I don't think that is the reasoning. IMO this comment by gostsamo is spot on:
>We are behind in the game and we don't have anyone capable in this sphere. Nokia, Erikson, Huawey, and Samsung have all the market now and we need american presence there. We can't create a state company, so we will try to break the leaders either by sanctions or by diminishing the value of their IP through open standards until the moment when the standards are open enough to favorite our proprietary IP using them.
You need some cohesiveness and a guiding force/philosophy of where to go. Otherwise you just have a bunch of corps only incentivized to make money, with disjointed ideas etc. Most are only incentivized for short time horizons up to 10-20 years max. Govs can plan a 50-100 year vision for a nation (like China is doing).
>Although ENIAC was designed and primarily used to calculate artillery firing tables for the United States Army's Ballistic Research Laboratory (which later became a part of the Army Research Laboratory),[6][7] its first program was a study of the feasibility of the thermonuclear weapon.[8][9]

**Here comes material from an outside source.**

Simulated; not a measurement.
{"material": "amorphous Zn₄₀In₂₈Hf₁₈Ge₁₄ oxide", "family": "amorphous oxide semiconductors", "design": {"base": "Zn", "second": "Ge", "second_percent": 14, "third": "Hf", "third_percent": 18, "fourth": "In", "fourth_percent": 28}, "nominal_atomic_percent": {"Ge": 5.69, "Hf": 7.32, "In": 11.38, "O": 59.35, "Zn": 16.26}, "method": "One cell of this glass, which learned potentials quenched from the melt and DFT then relaxed. One cell's values scatter about the glass's. Springs kept the hot anions from pairing. So fast a quench leaves more disorder than a real glass has, and the composition may really crystallise or unmix. VASP then calculated the cells in r²SCAN+rVV10 at one k-point, without spin. A learned potential proposes how the ions follow a strain or a field, and directions in which it slides are pinned. That can leave one cell's modulus a fifth too high. The moduli are Voigt's averages, an upper bound. Neighbours are counted within 1.32 times the cation's usual distance to its three nearest anions, and their means are over the cations. The mean bond length averages each kind of bond's median. The formation energy is from the elements' crystals and molecules, with no correction. The electrons' responses are plain r²SCAN's. The spectrum is of independent electrons on a finer mesh, with the empty bands raised by HSE06's shift. Tauc's line is fitted where α is 30,000 to 200,000 per cm, and no gap is given where it ends well below the cells' lowest transitions. The index is at 633 nm, from ε∞ in a finite field, with that spectrum's dispersion.", "check_against_measurements": {"summary": "Against measurements on dense films and bulk glasses of oxides and oxynitrides, this method's mean error, and its root-mean-square error in a change, were: density 1% low and 5% (45 cases); Young's modulus 18% low and 21% (29 cases); index 1% high and 3% (34 cases); dielectric constant κ 3% low and 37% (76 cases); Tauc gap 13% low and 23% (31 cases, and 1 with no value). Over amorphous materials of all sorts, they were 1% high and 2% for 50 bond lengths, and 1% high and 13% for 53 coordination numbers. No formation energy or thermal conductivity was compared.", "properties": {"density": {"bar": "met", "least_change_taken_as_resolved": "12%"}, "Young's modulus": {"bar": "missed, with an error in a change of 21% (23% among films), against a bar of 11% and 64% for predicting no change", "least_change_taken_as_resolved": "26%"}, "refractive index": {"bar": "missed, with an error in a change of 4.1% among films, against a bar of 3.5% and 19% for predicting no change", "least_change_taken_as_resolved": "7%"}, "dielectric constant κ": {"bar": "missed, with an error in a change of 37% (45% among films), against a bar of 15% and 90% for predicting no change", "least_change_taken_as_resolved": "57%"}, "mean bond length": {"bar": "missed, with an error in a change of 2.7% among films, against a bar of 2% and 22% for predicting no change", "least_change_taken_as_resolved": "4%"}, "mean coordination number": {"bar": "missed, with an error in a change of 13% (15% among films), against a bar of 10% and 69% for predicting no change", "least_change_taken_as_resolved": "17%"}}}, "atoms_in_the_cell": {"Ge": 6, "Hf": 7, "In": 10, "O": 57, "Zn": 16}, "density_g_per_cm3": 6.48, "youngs_modulus_gpa": 106.141, "mean_coordination": 4.897, "mean_bond_length_angstrom": 2.037, "formation_energy_ev_per_atom": -2.128, "bulk_modulus_gpa": 95.457, "shear_modulus_gpa": 40.368, "failures": [], "structure_from_the_learned_potential": {"cubic_cell_side_angstrom": 10.738, "positions_angstrom": {"Ge": [[6.235, 6.061, 6.421], [2.42, 10.081, 8.297], [3.858, 1.112, 1.078], [1.53, 5.216, 10.161], [3.811, 6.026, 4.593], [4.912, 7.97, 0.668]], "Hf": [[0.592, 9.999, 5.317], [1.264, 5.612, 6.927], [9.506, 3.575, 9.433], [6.463, 3.361, 8.471], [5.627, 3.264, 3.285], [6.674, 9.205, 5.624], [6.967, 5.102, 0.275]], "In": [[9.35, 9.077, 2.96], [5.639, 10.693, 8.939], [2.82, 1.354, 4.49], [9.756, 4.036, 2.387], [8.992, 6.451, 8.126], [8.069, 1.335, 0.784], [2.51, 4.092, 2.176], [7.823, 8.881, 10.682], [8.731, 0.651, 7.965], [3.676, 8.98, 3.135]], "O": [[7.806, 0.146, 9.805], [7.848, 7.018, 0.96], [4.542, 10.702, 2.247], [2.94, 5.154, 0.466], [0.557, 5.523, 5.0], [8.315, 2.722, 7.775], [7.795, 5.083, 9.046], [2.902, 7.053, 3.507], [10.413, 4.858, 8.155], [5.789, 9.186, 10.492], [2.473, 5.53, 8.665], [1.235, 9.356, 9.38], [7.141, 0.263, 4.689], [2.122, 10.214, 3.842], [5.403, 6.528, 10.548], [9.539, 3.056, 4.301], [8.745, 5.689, 3.527], [6.69, 3.343, 4.986], [10.676, 8.174, 1.63], [3.232, 8.428, 0.954], [0.773, 3.637, 10.287], [9.112, 4.754, 0.519], [10.409, 1.73, 8.928], [10.592, 7.214, 6.975], [7.652, 2.958, 10.304], [1.585, 3.682, 6.584], [5.527, 4.811, 7.356], [9.914, 2.073, 1.428], [6.025, 7.692, 6.979], [4.097, 2.664, 1.915], [5.593, 6.194, 4.745], [0.024, 8.245, 4.366], [8.012, 5.884, 6.266], [6.398, 4.783, 2.187], [5.501, 7.951, 2.347], [4.716, 1.148, 10.357], [7.014, 10.257, 7.289], [4.049, 9.446, 8.261], [2.069, 0.931, 0.992], [4.729, 1.768, 4.504], [4.777, 9.204, 5.024], [10.119, 0.164, 3.728], [3.789, 4.444, 3.857], [5.46, 4.046, 10.049], [1.18, 1.179, 5.731], [0.542, 6.642, 10.245], [7.898, 8.233, 4.33], [1.999, 9.353, 6.708], [1.531, 2.614, 3.345], [9.001, 8.223, 9.144], [9.974, 10.182, 6.826], [7.021, 1.93, 2.52], [5.586, 1.754, 7.717], [2.341, 1.056, 8.562], [3.157, 6.474, 6.176], [0.724, 5.224, 2.175], [7.937, 10.085, 1.753]], "Zn": [[7.056, 6.715, 2.944], [0.621, 3.469, 4.915], [8.583, 1.415, 4.019], [1.11, 2.072, 7.455], [0.591, 1.114, 2.411], [4.19, 5.35, 9.549], [8.261, 4.375, 4.961], [0.929, 6.756, 3.369], [6.346, 0.038, 2.863], [6.082, 1.631, 5.878], [3.889, 8.335, 6.595], [9.826, 6.59, 0.847], [1.41, 8.294, 0.295], [9.574, 6.806, 5.065], [10.569, 8.812, 8.146], [1.214, 1.622, 10.164]]}}, "structure_relaxed_by_dft": {"cubic_cell_side_angstrom": 10.708, "positions_angstrom": {"Ge": [[6.196, 6.011, 6.429], [2.448, 10.066, 8.259], [3.878, 1.112, 1.071], [1.544, 5.239, 10.154], [3.798, 5.983, 4.596], [4.919, 7.95, 0.633]], "Hf": [[0.609, 9.954, 5.256], [1.245, 5.582, 6.926], [9.494, 3.553, 9.442], [6.441, 3.324, 8.484], [5.603, 3.289, 3.328], [6.661, 9.168, 5.629], [6.93, 5.101, 0.278]], "In": [[9.273, 9.073, 2.938], [5.695, 10.591, 8.95], [2.825, 1.33, 4.36], [9.711, 4.026, 2.394], [8.945, 6.428, 8.1], [7.986, 1.333, 0.812], [2.488, 4.091, 2.14], [7.984, 8.872, 0.021], [8.734, 0.64, 7.936], [3.674, 8.92, 3.111]], "O": [[7.882, 0.139, 9.803], [7.805, 6.973, 0.976], [4.494, 10.683, 2.288], [2.965, 5.164, 0.473], [0.507, 5.423, 5.013], [8.308, 2.712, 7.772], [7.766, 5.041, 9.023], [2.902, 6.998, 3.488], [10.392, 4.873, 8.19], [5.895, 9.133, 10.488], [2.458, 5.554, 8.638], [1.211, 9.388, 9.311], [7.122, 0.264, 4.73], [2.106, 10.161, 3.773], [5.382, 6.5, 10.469], [9.505, 3.027, 4.299], [8.705, 5.657, 3.528], [6.632, 3.381, 5.051], [10.242, 8.522, 1.187], [3.218, 8.435, 0.908], [0.798, 3.643, 10.289], [9.088, 4.743, 0.518], [10.423, 1.735, 8.877], [10.55, 7.196, 6.895], [7.622, 2.951, 10.291], [1.595, 3.664, 6.593], [5.448, 4.803, 7.403], [9.866, 2.094, 1.374], [5.985, 7.653, 6.971], [4.09, 2.654, 1.941], [5.576, 6.14, 4.739], [0.057, 8.197, 4.213], [7.97, 5.841, 6.269], [6.362, 4.777, 2.193], [5.452, 7.879, 2.335], [4.852, 1.13, 10.385], [7.035, 10.179, 7.301], [4.059, 9.379, 8.286], [2.09, 0.919, 0.956], [4.724, 1.757, 4.512], [4.769, 9.161, 5.007], [10.096, 0.159, 3.698], [3.732, 4.396, 3.872], [5.428, 4.012, 10.05], [1.182, 1.185, 5.646], [0.567, 6.674, 10.266], [7.911, 8.191, 4.37], [2.034, 9.356, 6.653], [1.504, 2.612, 3.275], [8.914, 8.23, 9.014], [9.961, 10.162, 6.748], [7.008, 1.973, 2.578], [5.599, 1.694, 7.737], [2.418, 1.077, 8.528], [3.12, 6.45, 6.166], [0.679, 5.274, 2.138], [7.812, 10.111, 1.827]], "Zn": [[7.014, 6.665, 2.931], [0.626, 3.354, 4.93], [8.56, 1.388, 4.013], [1.139, 2.029, 7.413], [0.555, 1.1, 2.337], [4.205, 5.326, 9.421], [8.263, 4.338, 4.997], [0.971, 6.607, 3.504], [6.273, 0.095, 2.93], [6.054, 1.624, 5.895], [3.901, 8.291, 6.602], [9.813, 6.581, 0.869], [1.354, 8.383, 0.286], [9.502, 6.815, 5.041], [10.532, 8.787, 8.094], [1.247, 1.63, 10.108]]}}, "run_times": ["melt and quench on the learned potential PET-MAD-S 1.6 (with VASP's single points, to correct its pressure), 6 runs (96 to 103 atoms): 2,587 to 4,317 s each on 16 vCPUs (AMD EPYC).", "r²SCAN+rVV10 relaxation in VASP, 6 runs (96 to 103 atoms): 2,236 to 7,060 s each on 16 vCPUs (AMD EPYC, Intel Xeon).", "r²SCAN response to a field in VASP, 4 runs (96 to 103 atoms): 1,160 to 2,224 s each on 16 vCPUs (AMD EPYC, Intel Xeon).", "r²SCAN+rVV10 force constants in VASP, 4 runs (96 to 103 atoms): 1,533 to 3,074 s each on 16 vCPUs (AMD EPYC, Intel Xeon).", "r²SCAN+rVV10 elastic constants in VASP, 6 runs (96 to 103 atoms): 2,515 to 10,385 s each on 16 vCPUs (AMD EPYC).", "HSE06 levels in VASP, 4 runs (96 to 103 atoms): 276 to 534 s each on 16 vCPUs (AMD EPYC, Intel Xeon).", "r²SCAN optical spectrum in VASP, 4 runs (96 to 103 atoms): 1,108 to 2,707 s each on 16 vCPUs (AMD EPYC)."]}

What was the first attempt at a large scale computer network?
>In 1959, Anatolii Ivanovich Kitov proposed to the Central Committee of the Communist Party of the Soviet Union a detailed plan for the re-organisation of the control of the Soviet armed forces and of the Soviet economy on the basis of a network of computing centres, the OGAS.[6]
States have always had a strong strategic interest in ensuring they have access and control of critical technology of the time for purposes of power projection.
It's less about "the economy" than ensuring influence over strategically critical tech.